Edinburgh Fringe 2011
This is a two hander that sizzles with tension in a venue that is as underground as the play was when it was first performed. The performances need a little settling down to just catch all of the pregnancy of the pause and the relationship between the two characters but in a space that is ideal you will trek long and hard in the rain to find a better example of Pinter’s work this Fringe.
I love Harold Pinter so to perform one of his texts is likely to draw my attention to you as it demands of actors a preciseness of relationships that bind the audience to the text. As such it requires a high degree of craft and the actors here are more than able to match it. I found both to be highly effective although at times there seemed to be that actor slip of “is it my line now?” detracting from the overall. That having been said I am talking one or perhaps two examples of this when the rest crackles. The significance of small events in Pinter’s writing take on huge significances as he understands, more than many other writers, how people who operate in alternate worlds have alternate ways of seeing things to the point where language operate tangentially to reality. Who, for example, would send up the smorgasbord of available treats including a stale Eccles cake when asked for cooked food?
The actors however do suffer from a set which has more of the Blue Peter than RADA about it. The Dumb Waiter itself being a selection of tea chests and funnels that need a bit of design work. Thing is it is half way there.

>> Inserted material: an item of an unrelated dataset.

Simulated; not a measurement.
{"formula": "CaRhP", "space_group": "I4_1md", "property": "plasma frequency and Fermi velocity", "method": {"name": "r²SCAN", "program": "The DFT code and BoltzTraP2 26.3.1", "known_error": "In our tests on 28 metals, its plasma frequencies missed the measured ones by 13% in the median and were mostly too high, most of all in the magnets Fe and FeSn, at 1.7 and 2.6 times the measured."}, "notes": ["BoltzTraP2 interpolated the bands from 525 irreducible k-points. The sums over the Fermi surface are at 300 K, without spin–orbit coupling. The plasma frequency is Drude's, unscreened. All electrons are taken to have one mean free path λ, which isn't calculated. Correlations that make electrons heavier are left out."], "caution": "The crystal's structure or ground state is in some doubt; see the notes after the results.", "values": {"plasma_frequency_eV": 3.38, "rms_fermi_velocity_1e5_m_per_s": 4.02, "resistivity_times_mean_free_path_1e-16_ohm_m2": 21.2, "lowest_plasma_frequency_eV": 3.31, "highest_plasma_frequency_eV": 3.41, "resistivity_times_mean_free_path_along_best_axis_1e-16_ohm_m2": 18.1, "resistivity_times_mean_free_path_along_worst_axis_1e-16_ohm_m2": 32.6}, "structure": {"cell": {"a": 4.142, "c": 13.319}, "sites": [["Ca", "4a", 0, 0, 0], ["Rh", "4a", 0, 0, 0.4136], ["P", "4a", 0, 0, 0.5844]], "relaxed_in": "r²SCAN", "starting_structure": "a calculated one, made by putting other elements into a structure from the Materials Project or the Crystallography Open Database and relaxing it with the learned potential PET-OMat"}, "ground_state": {"method": "r²SCAN", "program": "dft", "energy_above_hull_meV_per_atom": 34, "magnetic_order": "none"}, "notes_on_the_results": {"notes": ["The plasma frequency is 3.41 eV in the ab plane and 3.31 along c, with a root mean square of 3.38. On their own k-mesh, these sums have 0.52 states per eV and atom at the Fermi level.", "The resistivity times λ is 18.1 × 10⁻¹⁶ Ω m² in the ab plane and 32.6 along c, with a harmonic mean of 21.2.", "The remaining notes are on the crystal's structure and ground state.", "The crystal lies 34 meV per atom above another structure of this formula, one from OQMD in space group P2_13."]}, "run_times": {"this_property": ["r²SCAN single point with band energies, 2 runs (6 atoms, 400 k-points): 18 s (bands at 87 k-points) and 22 s (bands at 180 k-points) on 4 vCPUs (AMD EPYC).", "r²SCAN single point with band energies, 3 runs (6 atoms, 400 k-points): from 12 s (bands at 320 k-points) to 17 s (bands at 525 k-points) on 16 vCPUs (AMD EPYC), summing to 44 s.", "BoltzTraP2, band interpolation and Boltzmann transport, 3 runs (6 atoms, 4 bands): from 6 s (87 irreducible k-points) to 8 s (180 irreducible k-points) on 4 vCPUs (Intel Xeon), summing to 21 s.", "Together these used 16 vCPU-minutes."]}}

The tea chests are reminiscent of the fifties and the door with its leg onstage rather than off gave a whiff of decadence and poverty called for in Pinter’s writing. It did however also give a degree of after thought to the piece rather than integrated thinking.

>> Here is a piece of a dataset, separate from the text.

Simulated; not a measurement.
{"formula": "Rh5IrAl6", "space_group": "Cmmm", "property": "Mössbauer parameters", "of": {"nucleus": "193Ir"}, "method": {"name": "r²SCAN", "program": "our DFT code", "known_error": "In our tests its isomer shifts missed 7 measured ones by 0.12 mm/s on average, of a range of 2.5, but none was in an alloy."}, "notes": ["The parameters are for atoms at rest. They are calculated with harder PAW data than usual. Velocities are for the γ ray of 73 keV. The splitting has the sign of eQVzz, for the ground level's tabulated quadrupole moment Q of +751 mb (Stone, IAEA, INDC(NDS)-0833, 2021).", "The isomer shift is against Ir metal, from the density at the nucleus by a straight line that is fitted to the measured shifts of 7 sites. So few sites make the known error itself unsure, and five of them are complex ions, which we calculated in salts of our own choice. We have compared this nucleus's splitting with measurement in only one oxide, where they agreed.", "Spin–orbit coupling is left out, which can move the gradients at and beside Ir. In our tests it moved some heavy elements' by next to nothing, and Bi's in Bi₂Se₃ by over half.", "In our repeats, our DFT code's and VASP's largest splittings of this nucleus differed by over a quarter in 8 of 34 crystals."], "caution": "Some of these results are doubtful; see the notes after them.", "structure": {"cell": {"a": 4.218, "b": 12.652, "c": 5.955}, "sites": [["Rh", "2a", 0, 0, 0], ["Rh", "4i", 0, 0.3332, 0], ["Rh", "4j", 0, 0.3332, 0.5], ["Ir", "2d", 0, 0, 0.5], ["Al", "4l", 0, 0.5, 0.2491], ["Al", "8n", 0, 0.167, 0.2494]], "relaxed_in": "r²SCAN", "starting_structure": "a calculated one from the Alexandria database"}, "values": {"sites": {"Ir": {"isomer_shift_mm_per_s": -0.42}}}, "ground_state": {"method": "r²SCAN", "program": "our DFT code", "energy_above_hull_meV_per_atom": 2, "magnetic_order": "none"}, "notes_on_the_results": {"notes": ["At Ir, a coarser mesh of k-points changes the quadrupole splitting by 0.06 mm/s.", "So its gradient, in 10²¹ V/m², isn't given as a value: Vzz = −0.96 along a and η = 0.73.", "By Löwdin's projections, Ir's d orbitals hold 8.22 electrons, and dxy + dx²−y² − (dxz + dyz)/2 − dz² is −0.02, with z along the axis of Vzz. These counts move charge from anions to cations, so they compare only between sites with like neighbours, and to about 0.03 electron. A positive imbalance makes Vzz more positive, but uneven p orbitals, which aren't counted, often outweigh it."]}, "run_times": {"this_property": ["Our DFT code, r²SCAN single point with electric field gradients (12 atoms, 1,200 k-points, 800 eV cutoff): 40 s on 16 vCPUs (AMD EPYC).", "Our DFT code, r²SCAN single point with electric field gradients (12 atoms, 540 k-points, 800 eV cutoff): 73 s on 4 vCPUs (AMD EPYC).", "Our DFT code, r²SCAN single point (12 atoms, 540 k-points): 33 s on 4 vCPUs (AMD EPYC).", "Together these used 18 vCPU-minutes."]}}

The acting however brought it above these design faults and it gave us an assured set of performances that I would happily revisit. As an example of Pinter’s work it would be hard pushed to put it up against the best but these two actors are more than competent, bringing the required pathos and absurdity to the stage with menace and mystery. I would have preferred more assuredness over the pauses as at times I thought there was less confidence in this aspect of the piece. I saw it early in the run so perhaps more audience interaction will help.

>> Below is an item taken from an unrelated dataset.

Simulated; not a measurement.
{"formula": "MgHgS2", "space_group": "Cm", "property": "refractive index and optical absorption", "method": {"name": "r²SCAN by independent particles, moved to HSE06's gap, without excitons, local fields, phonons or spin–orbit coupling", "program": "dft", "known_error": "In our tests on 54 crystals with direct gaps over 1.2 eV, it missed the refractive index measured below the gap by 3% on average, while Abbe numbers were about a quarter too high, and absorption near the edge was often only half the measured."}, "notes": ["If p, d or f levels of Hg form a band edge, spin–orbit coupling mixes them, which can shrink the spread between polarisations.", "The onsets share the error of HSE06's gap. In our tests on 150 semiconductors to which it gave 1 to 4 eV, HSE06 missed the measured gap by 0.3 eV on average, and was up to about 1 eV too narrow in ionic ones.", "The remaining notes are on the crystal's structure and ground state.", "The gap in r²SCAN is typically 20 to 30% too narrow, by our tests."], "caution": "Some of these results are doubtful; see the notes after them.", "values": {"refractive_index_at_long_wavelengths": 2.33, "electronic_permittivity": 5.42, "refractive_index_at_589_nm": 2.63, "refractive_index_at_589_nm_by_polarisation": {"at 19° from c": 2.53, "along b": 2.67, "at 46° from a": 2.7}, "birefringence_at_long_wavelengths": 0.031, "birefringence_at_589_nm": 0.17, "abbe_number": null, "onset_of_direct_absorption_at_1_per_μm_eV": 2.07, "onset_above_band_gap_eV": 0.03, "onset_of_direct_absorption_at_10_per_μm_eV": 3.06, "direct_absorption_at_589_nm_per_μm": 1.6, "efficiency_of_an_ideal_solar_cell_0.5_μm_thick_by_direct_absorption_percent": 20.5}, "structure": {"cell": {"a": 15.081, "b": 4.116, "c": 7.058, "beta": 117.5}, "sites": [["Mg", "2a", 0, 0, 0], ["Mg", "2a", 0.255, 0, 0.5928], ["Hg", "2a", 0.5037, 0, 0.4975], ["Hg", "2a", 0.748, 0, 0.0805], ["S", "2a", 0.0712, 0, 0.3911], ["S", "2a", 0.313, 0, 0.3206], ["S", "2a", 0.5568, 0, 0.9], ["S", "2a", 0.8156, 0, 0.8062]], "relaxed_in": "r²SCAN", "starting_structure": "a calculated one from the Alexandria database"}, "ground_state": {"method": "r²SCAN", "program": "dft", "energy_above_hull_meV_per_atom": 36, "magnetic_order": "none"}, "notes_on_the_results": {"notes": ["Every transition is moved up by 0.56 eV, which makes the least direct gap 2.05 eV, as in HSE06. That is also its band gap.", "The transition across r²SCAN's least direct gap, at Γ, is allowed: its Kane energy 2|p|²/m is 5.14 eV, as a mean over polarisations. That is summed over the 2 transitions within about 0.03 eV of the lowest.", "Some polarisation reaches 1 per μm at 2.06 eV, and at 2.27 eV all of them do, a spread of 0.21 eV. The first polarisation lies along b and the last at 24° from c, 90° apart.", "Up to 9 eV, the mean ε₂, smoothed, has peaks of 5.3 at 4.9 eV, 7.6 at 7.3 eV and 7.1 at 8.5 eV.", "Light of 589 nm lies above the direct gap, so the index there is the real part of a complex one, which we haven't tested and which can change fast with the wavelength. The mean index rises by 0.1052 from 656 to 486 nm, for an Abbe number of 15.5, which doesn't count, since the crystal absorbs at or near those wavelengths.", "Sunlight (AM1.5G) offers 13.6 mA/cm² above the band gap of 2.05 eV, of which a film 500 nm thick on a mirror, with no reflection at its front, absorbs 12.8. With only the radiative loss of a perfect absorber with that gap, a film's efficiency would be 20.5%."]}, "run_times": {"this_property": ["HSE06 single point with band energies (8 atoms, 80 k-points, bands at 2 k-points): 31 s on 16 vCPUs (AMD EPYC).", "r²SCAN single point with independent-particle optics, 2 runs (8 atoms, 96 k-points): 18 s (1 k-point for the optics, 13 empty bands) and 10 min (37 empty bands) on 4 vCPUs (AMD EPYC).", "Together these used 50 vCPU-minutes."]}}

Overall the production gave the audience and myself a very pleasant time in the dungeon that is Paradise in the Vault. Both actors convinced and I will be looking for their next production.
I believe that this production just needs time to settle. It certainly gave us a great afternoon’s entertainment but there were some flaws within the piece that are able to be sorted – the minor issues with performance – or not – the design. For that reason I am convinced it could easily sit within the 4 star category as its run develops.